Structuring marketing, sales and customer success teams the right way

Earlier in this series, we discussed why marketing, sales and customer success teams can become misaligned, and ways to constructively align these teams. In this instalment, we look at structuring these teams effectively.


Structure your team the right way: Assembly line versus pod models

An assembly line has several highly specialized teams that each perform a specific task and are laser-focused on their own unique goals. For example, account executives, sales development representatives (SDRs), customer success, demand generation marketing, content marketing, product marketing—all of them perform particular tasks without necessarily optimizing for the bigger picture.

The assembly line model works well in a large organization. It encourages competition between co-workers and has the advantage of allowing you to isolate a specific problem to a specific team and really understand what’s not working.

For example, do you have a low conversion on sales qualified leads? Let’s dig into the situation with an SDR team that handles them and understand why. Is it down to a specific person or the whole team? Or maybe the way leads are being followed up? Assembly lines make it faster to understand where the problem lies.

This model is designed to maximize efficiency. But it can come at the cost of losing focus and alignment on bigger company goals. When you are just starting out and have a small team, the assembly line model is not the most effective way to go. Creating specialized teams early on will produce unnecessary friction for your customers and promote a focus on isolated goals, not the big company vision—and that’s hardly the best way to achieve a state of hyper-growth.

A pod is a very customer-centric model that’s used by companies like Drift, HubSpot and others. With a pod, you have a sales, customer success and support person all working together as a team. This way, they handle the complete customer interaction and process with a much tighter and faster feedback loop. Each pod works toward exactly the same goal: making a customer successful.

Amazon’s Jeff Bezos is a big fan of “two-pizza” teams (where the group is theoretically only large enough to be fed by two pizzas), and there is a good reason for it. Each member of the pod wears many hats, is versatile in their skills and responds to the needs of a customer. It creates a real alignment between the teams. Pods also promote team versus individual competition within the company, which can be helpful, again, in increasing collaboration.

If marketing and sales are not aligned, how do you spot it?

A lot of finger pointing and blaming each other are some of the outcomes of misalignment.

You can also spot team misalignment by drilling into each team’s metric. Is what marketing claims really meaningful and aligned with the company’s real needs? “We’ve generated 2,500 leads” can only mean so much. How many of those leads are aligned to your ideal customer profile? How many of them have an actual need? How many can your sales team close? How many of those closed accounts will have enough success with your product that they will renew in the future?

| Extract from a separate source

HLE17 predicts that HgPbSSe in P2/m has an electron band mass of 0.36 m₀. r²SCAN predicts that Li4SnPbI8 in P-1 has an electron band mass of 0.31 m₀. r2SCAN+D3(BJ)-ATM gives a sheet of ZrF4 in Ccce (1 layer) an electron band mass of 2.53 m₀. PBEsol gives Be2In4SiGeN8 in Amm2 an electron band mass of 0.16 m₀. r2SCAN+D3(BJ) predicts that Y2CI2 in R-3m has an electron band mass of 0.50 m₀. SOGGA gives Li8Te3SeO16 in P2 an electron band mass of 0.73 m₀. PBEsol+D3 predicts that an ultrathin sheet of 2H-SnS2 (1 ML) has an electron band mass of 0.35 m₀. r2SCAN+rVV10 predicts that CoRhTe2Br2 in Pm (remark: doubtful) has an electron band mass of 0.55 m₀. PBEsol predicts that BaCuAgO2 in C2/c has an electron band mass of 0.39 m₀. r²SCAN gives NbNaK2Se4 in I-42m an electron band mass of 0.87 m₀. rVV10 gives SnKFBr2 in P21/m an electron band mass of 0.52 m₀. rVV10 predicts that an ultrathin sheet of SiBiTe3 in P-31m (2 monolayers) has an electron band mass of 0.11 m₀. PBEsol gives Li6Sn2SiF18 in P3 an electron band mass of 0.97 m₀. PBEsol predicts that In2TlRbCl4 in P2/m (remark: doubtful) has an electron band mass of 0.38 m₀. PBEsol predicts that AlGaBaTe4 in P4/nbm has an electron band mass of 0.24 m₀. HSE06 gives ordered In0.8Ga0.2P0.8As0.2 in I-4m2 an electron band mass of 0.08 m₀. r²SCAN gives AuCu3Ba2P8 in C2 an electron band mass of 0.29 m₀. HISS predicts that an ultrathin sheet of SnTiHfS6 in Cm (1 ML) has an electron band mass of 0.49 m₀. r²SCAN gives PdHf2S6 in P-1 (remark: doubtful) an electron band mass of 0.75 m₀. HSE06 predicts that C3Sn3Si2 in Cm has an electron band mass of 0.31 m₀. r2SCAN+D3(BJ) predicts that PuBr3-type NdBr3 (remark: doubtful: differences from other cells or methods may come from unequal k-meshes, smearings or other settings) has an electron band mass of 4.69 m₀. PBEsol predicts that VNa2KO4 in I-42m has an electron band mass of 2.20 m₀. PBEsol+U predicts that V2SrO6 in C2/m (remark: doubtful) has an electron band mass of 2.08 m₀. r2SCAN-L predicts that Ga4InBP6 in Cm has an electron band mass of 0.22 m₀. PBEsol gives BiAgBaS3 in P21/m an electron band mass of 0.37 m₀. r2SCAN+D3(BJ)-ATM gives SnPt2O6 in C2/m (remark: doubtful) an electron band mass of 0.99 m₀. r2SCAN+D3(BJ) predicts that K2MgGeS4 in C2 has an electron band mass of 1.28 m₀. MVS predicts that Tl2MgSiTe4 in I-42m has an electron band mass of 0.52 m₀. r²SCAN gives ZnRb2AsH in P21/m an electron band mass of 0.40 m₀. MN12-L predicts that ordered Rb0.5K0.5CuH2 in F-43m has an electron band mass of 0.26 m₀. r²SCAN predicts that Al2SSe2 in Imm2 has an electron band mass of 0.38 m₀. r2SCAN+rVV10 gives an ultrathin sheet of Mo2HfO8 in P-3m1 (2 monolayers) an electron band mass of 0.69 m₀.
DFT results

Task: estimate the r²SCAN result for ScTi$_{2}$Mo (space group P4/mmm).
Answer: mean spins with what they induce (Sc) 0.75 μB, mean spins with what they induce (Ti) 0.50 μB and mean spins with what they induce (Mo) 0.28 μB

The same goes for customer success claims that the churn is down. What kind of churn has been reduced? Is it revenue churn or customer churn?

These are all important questions to ask to really understand where each team is at and whether they are producing results that matter to the whole company.

Having clear metrics to focus on, shared responsibilities between teams, the correct team structure and a culture of ownership across the company will make a difference in aligning marketing, sales and customer success.